Tonight, I went for my first run in almost two months. I expected it to be hard; It was pretty spectacular. The post-run endorphins made me feel great, and helped me focus on writing.
Exercise is my key to dealing with stress and staying focused. If I don’t make time to exercise, I get crabby, irritable, and concentrating on multiple tasks becomes extra difficult for me.
Exercise has also been something I have struggled with. I used to be a complete gym rat, to the point of over-exercising. I was obsessed with doing as much cardio as possible. I would make myself run until my legs literally couldn’t take anymore. I wouldn’t listen to my body; I would force myself to finish. If I didn’t finish my run, in my mind, I was a failure.
My lack of time recently has made me more economical with my workouts. Although I hadn’t gone for a run for two months, I usually workout at home, or go to yoga classes.
Economizing my workouts has also helped me be a better listener of my body’s internal cues.
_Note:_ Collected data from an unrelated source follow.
- Mn$_{2}$TeO$_{6}$ [P312, #149]: r2SCAN+rVV10 calculated band gap E$_{g}$ 1.15 eV
- Sc$_{2}$RhAgBi$_{2}$ [P$\bar{4}$m2, #115]: hybrid DFT (HSE06) calculated band gap E$_{g}$ 0.19 eV
- RbTl$_{2}$TaS$_{4}$ [I$\bar{4}$2m, #121]: DFT (r2SCAN) calculated band gap E$_{g}$ 2.95 eV
- KInI$_{4}$ [I$\bar{4}$, #82]: DFT (r2SCAN) calculated band gap E$_{g}$ 3.07 eV
- Cs$_{3}$Au$_{3}$Sb$_{2}$ [Cmcm, #63]: hybrid DFT (HSE06) calculated band gap E$_{g}$ 1.72 eV
- K2ZnSiTe4 [C2]: hybrid DFT (HSE06) calculated band gap E$_{g}$ 2.23 eV
- beta-sodium bisulphate: an optimally tuned hybrid calculated band gap E$_{g}$ 10.44 eV
- NaBa2ReH6 [Fm-3m]: hybrid DFT (HSE06) calculated band gap E$_{g}$ 1.96 eV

A neutral I antisite on the In site in potassium sodium indium iodide (K2NaInI4) [P2/m, #10] (32-atom cell, from the pure elements) was studied in LDA (remark: doubtful: it includes the strain energy of another functional's geometry), where its formation energy E_f equals 0.50 eV. Within GGA-PBEsol, a (100)-oriented LaYSbO2 surface [I4mm, #107] (7.8 Å film) (remark: doubtful) is found to have a N(E) within ~0.2 eV of E_F of 0.237 states/eV per atom. Within r²SCAN, the Fe-Ni compound FeNi6 [I4/mmm, #139] is found to have a cell length a of 2.474 angstrom, a lattice parameter c of 24.48 angstrom, a ρ_calc of 9.044 g cm⁻³, a mean nearest-neighbor separation of 2.461 angstrom and a shortest nearest-neighbor distance of 2.454 angstrom. Within SCAN0, Sb2SnTe3Se2 [P1, #1] (remark: doubtful: it includes the strain energy of another functional's geometry) is found to have a ΔE_mix vs. P1 Sb2SnSe5 and P1 Sb2SnTe5 of -9.897 meV atom⁻¹. A S dopant on a Se site (3-fold site) in Sb8Se3 [C2/m, #12] (1 in 9) was studied in r2SCAN+D3(BJ), where its cell length a equals 7.259 angstrom, its lattice parameter b equals 4.195 angstrom, its lattice parameter c equals 21.11 angstrom, its avg. dopant–NN distance (3 neighbors) equals 2.710 angstrom and its per-atom volume change ΔV/V_0 equals -0.564 %. Within HSE, a neutral Ru antisite on the vanadium site (next to 8 V) in V-Ru compound V7Ru [Im-3m, #229] (32-atom cell) is found to have a N(E) within ~0.4 eV of E_F of 0.950 states/eV per atom. magnesium germanide (Mg3Ge2) [P43212, #96] was studied in MACE-MPA-0 (machine-learned potential) (remark: doubtful: it relaxed to a cell whose proportions differ from the given one's by over 8%), where its wavenumber of the lowest-lying optical phonon at the Brillouin zone centre (negative if imaginary) equals 45.64 cm⁻¹. calcium gold tin germanide (Ca3AuSn3Ge2) [P-62m, #189] was studied in HSE, where its N(E) within ~0.2 eV of E_F equals 0.331 states/eV per atom. Within r²SCAN, SrMg2In6 [Immm] is found to have a V/N of 27.6 Å³/atom. Within HSE, a neutral Ca monovacancy in CaPd2GeSi [P4/nmm, #129] (30-atom cell) is found to have a N(E) within ~0.4 eV of E_F of 0.393 states/eV per atom. The (110) surface of OsAl [Pm-3m] (10.6 Å film) was studied in LDA, where its electron work function equals 5.18 eV. Within GGA-PBEsol, Ag substituting for Ni (site 2 of 4) in Mn2Fe5Ni7 [P4/mmm] (14.3% Ag) (remark: doubtful) is found to have a total magnetization of the cell of 19.29 μB. Within r2SCAN+SOC, BaPdGe2 [R-3m] is found to have a N(E) within ~0.4 eV of E_F of 0.318 states/eV per atom. Within PET-OMat-S (machine-learned potential), yttrium bismuth vanadium oxide (YBiV2O8) [I-4m2, #119] is found to have a V/N of 14.3 Å³/atom. Within WC, silver cadmium thallium sulfide (AgCd2TlS4) [I-42m, #121] is found to have a formation enthalpy of -0.39 eV/atom. Within BEEF-vdW, the (110) surface of Pb5Se4Te [I4/mmm] (12.4 Å film) is found to have a VBM depth below vacuum of 4.59 eV. Within PET-OMat-S (machine-learned potential), a (100)-oriented surface of Ru-Rh-Ni compound RuRhNi2 [I-4m2, #119] (7.2 Å film) is found to have a surface formation energy of 2.51 J m-2. Within rVV10, ScBr2I [C2/m, #12] is found to have a formation enthalpy of -1.89 eV/atom. Ir3S8 [R-3] was studied in GGA-PBEsol, where its N(E) within ~0.4 eV of E_F equals 0.271 states/eV per atom. Within HSE, the (001) surface of Sr2Pd [Pnma] (19.3 Å film) is found to have an electron work function of 2.52 eV. Within HSE, a (010)-oriented surface of Fe-Co-Al compound Fe2Co2Al7 [C2/m, #12] (11.1 Å film) is found to have a net magnetization of 0.64 μB/atom. Within r2SCAN+rVV10, a neutral Cu monovacancy in Fe-Pt-Cu compound FePtCu [Imm2, #44] (27-atom cell) is found to have a N(E) within ~0.4 eV of E_F of 0.503 states/eV per atom, a spin polarisation near the Fermi level of -44.82 %, a total magnetization of the cell of 32.05 μB and a maximum spin magnetic moment on a single atom of 3.359 μB. A (110)-oriented surface of Nb-Ni-Al compound NbNiAl2 [P4/mmm, #123] (10.1 Å film) was studied in r2SCAN+rVV10, where its N(E) within ~0.2 eV of E_F equals 0.431 states/eV per atom. A neutral Se monovacancy in ordered Cd0.5Zn0.5Se0.5Te0.5 [R3m, #160] (28-atom cell) was studied in HSE, where its computed maximum gap around the Fermi energy equals 1.443 eV and its computed gap between the highest occupied and lowest unoccupied levels equals 1.443 eV.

If I’m up late working on an assignment, or just generally tired, I’m getting better at knowing when, or when not, to push myself to workout.
My tendency to over-exercise, is something I have been slowly working at. When I threw out my back in April-not from a gym-related incident-I was anxious to get back to the treadmill. Maybe it was a sign that I just needed to relax a little?
I didn’t run for too long, or go too hard, tonight, and that’s why I enjoyed my run. My days of excessive cardio will hopefully be in the past.